TRY IT:
Check statements (a), (b) and (c) against the forum post on spectral normalization. For each one, reply yes if it agrees with the post or no if it does not, and quote the deciding words exactly.
(a) The trouble with spectral normalization occurs when training a distributed model.
(b) The code fails on a single GPU.
(c) The call to mp.spawn shown in the post sets join to True.

QUOTED PASSAGE:
Hi,
I’m having trouble with spectral normalization when training a distributed model.
The code works fine on a single GPU, but as soon as I move to multiples GPU, the following message raises:
File "/usagers/clpla/NNTools/nntools/experiment/experiment.py", line 345, in start
mp.spawn(self._start_process, nprocs=self.world_size, join=True)
File "/usagers/clpla/.conda/envs/torch18/lib/python3.8/site-packages/torch/multiprocessing/spawn.py", line 230, in spawn
return start_processes(fn, args, nprocs, join, daemon, start_method='spawn')
File "/usagers/clpla/.conda/envs/torch18/lib/python3.8/site-packages/torch/multiprocessing/spawn.py", line 179, in start_processes
process.start()
File "/usagers/clpla/.conda/envs/torch18/lib/python3.8/multiprocessing/process.py", line 121, in start
self._popen = self._Popen(self)
File "/usagers/clpla/.conda/envs/torch18/lib/python3.8/multiprocessing/context.py", line 284, in _Popen
return Popen(process_obj)
File "/usagers/clpla/.conda/envs/torch18/lib/python3.8/multiprocessing/popen_spawn_posix.py", line 32, in __init__
super().__init__(process_obj)

LISTED ENTRIES:

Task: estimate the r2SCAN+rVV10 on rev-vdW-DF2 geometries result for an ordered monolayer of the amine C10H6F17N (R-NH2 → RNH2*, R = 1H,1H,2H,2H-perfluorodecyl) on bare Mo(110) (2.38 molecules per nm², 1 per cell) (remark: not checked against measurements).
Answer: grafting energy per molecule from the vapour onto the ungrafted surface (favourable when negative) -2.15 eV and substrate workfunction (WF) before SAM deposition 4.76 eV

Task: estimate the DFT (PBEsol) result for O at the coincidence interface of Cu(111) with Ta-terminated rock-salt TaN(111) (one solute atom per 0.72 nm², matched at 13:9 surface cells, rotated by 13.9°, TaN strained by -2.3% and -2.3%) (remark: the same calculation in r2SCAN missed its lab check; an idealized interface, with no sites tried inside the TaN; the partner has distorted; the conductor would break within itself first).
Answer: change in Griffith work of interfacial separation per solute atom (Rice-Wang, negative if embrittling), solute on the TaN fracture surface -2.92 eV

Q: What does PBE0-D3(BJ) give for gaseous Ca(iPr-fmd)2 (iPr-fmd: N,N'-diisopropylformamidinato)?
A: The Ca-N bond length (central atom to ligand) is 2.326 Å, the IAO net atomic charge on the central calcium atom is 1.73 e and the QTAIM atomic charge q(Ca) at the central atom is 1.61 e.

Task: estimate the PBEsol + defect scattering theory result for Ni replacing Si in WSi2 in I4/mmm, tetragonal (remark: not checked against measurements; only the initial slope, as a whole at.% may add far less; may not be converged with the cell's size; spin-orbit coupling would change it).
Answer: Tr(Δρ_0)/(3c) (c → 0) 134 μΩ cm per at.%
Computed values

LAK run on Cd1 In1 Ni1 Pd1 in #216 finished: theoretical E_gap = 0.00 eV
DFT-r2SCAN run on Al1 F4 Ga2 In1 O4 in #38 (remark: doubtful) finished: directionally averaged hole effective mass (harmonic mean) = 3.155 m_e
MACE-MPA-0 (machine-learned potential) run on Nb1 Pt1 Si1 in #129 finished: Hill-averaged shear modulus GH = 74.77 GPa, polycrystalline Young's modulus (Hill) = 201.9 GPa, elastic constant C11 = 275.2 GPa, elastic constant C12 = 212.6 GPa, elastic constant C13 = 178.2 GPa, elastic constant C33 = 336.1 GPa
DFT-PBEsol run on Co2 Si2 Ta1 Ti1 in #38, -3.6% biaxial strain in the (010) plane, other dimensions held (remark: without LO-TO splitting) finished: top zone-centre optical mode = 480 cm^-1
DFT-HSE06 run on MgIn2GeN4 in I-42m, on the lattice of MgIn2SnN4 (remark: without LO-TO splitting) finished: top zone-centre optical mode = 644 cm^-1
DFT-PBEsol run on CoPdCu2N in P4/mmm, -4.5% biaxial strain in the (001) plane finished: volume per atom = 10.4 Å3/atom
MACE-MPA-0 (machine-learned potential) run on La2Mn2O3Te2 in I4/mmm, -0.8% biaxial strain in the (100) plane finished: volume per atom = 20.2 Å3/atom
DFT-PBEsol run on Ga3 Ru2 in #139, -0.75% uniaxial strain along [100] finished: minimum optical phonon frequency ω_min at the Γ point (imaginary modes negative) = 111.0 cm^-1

---

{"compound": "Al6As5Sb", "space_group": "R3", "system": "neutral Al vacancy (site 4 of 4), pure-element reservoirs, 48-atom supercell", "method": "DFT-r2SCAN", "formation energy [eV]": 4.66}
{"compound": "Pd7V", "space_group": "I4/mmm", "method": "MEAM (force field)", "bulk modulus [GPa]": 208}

...

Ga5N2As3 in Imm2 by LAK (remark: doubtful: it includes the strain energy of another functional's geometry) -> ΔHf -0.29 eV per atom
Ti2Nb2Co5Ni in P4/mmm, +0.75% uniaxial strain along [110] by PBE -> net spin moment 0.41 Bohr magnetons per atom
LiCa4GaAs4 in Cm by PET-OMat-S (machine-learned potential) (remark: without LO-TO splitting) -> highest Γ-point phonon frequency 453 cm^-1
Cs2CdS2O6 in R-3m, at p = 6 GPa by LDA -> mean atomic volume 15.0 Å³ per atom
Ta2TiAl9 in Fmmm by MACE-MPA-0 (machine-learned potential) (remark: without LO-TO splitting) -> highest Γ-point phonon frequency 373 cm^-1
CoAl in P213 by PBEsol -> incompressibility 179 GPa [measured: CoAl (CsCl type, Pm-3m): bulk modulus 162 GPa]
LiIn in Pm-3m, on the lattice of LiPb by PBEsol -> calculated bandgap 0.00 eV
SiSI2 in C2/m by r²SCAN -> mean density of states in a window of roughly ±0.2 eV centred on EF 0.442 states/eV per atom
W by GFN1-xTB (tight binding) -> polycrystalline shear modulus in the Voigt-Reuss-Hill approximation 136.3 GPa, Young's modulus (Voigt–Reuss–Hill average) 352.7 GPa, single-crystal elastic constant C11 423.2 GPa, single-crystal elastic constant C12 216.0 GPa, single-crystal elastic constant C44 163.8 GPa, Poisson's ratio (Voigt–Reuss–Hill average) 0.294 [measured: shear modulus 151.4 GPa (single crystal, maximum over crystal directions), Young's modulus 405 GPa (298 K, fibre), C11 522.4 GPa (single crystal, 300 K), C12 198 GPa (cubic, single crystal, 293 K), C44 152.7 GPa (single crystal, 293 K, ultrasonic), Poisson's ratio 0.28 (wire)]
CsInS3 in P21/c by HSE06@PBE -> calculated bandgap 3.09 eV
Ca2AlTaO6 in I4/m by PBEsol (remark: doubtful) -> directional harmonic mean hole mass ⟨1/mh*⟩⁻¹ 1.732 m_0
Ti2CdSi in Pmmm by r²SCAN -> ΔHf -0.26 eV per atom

OUTPUT FOR THIS TASK:
(a) Yes: "I’m having trouble with spectral normalization when training a distributed model."
(b) No: "The code works fine on a single GPU"
(c) Yes: "mp.spawn(self._start_process, nprocs=self.world_size, join=True)"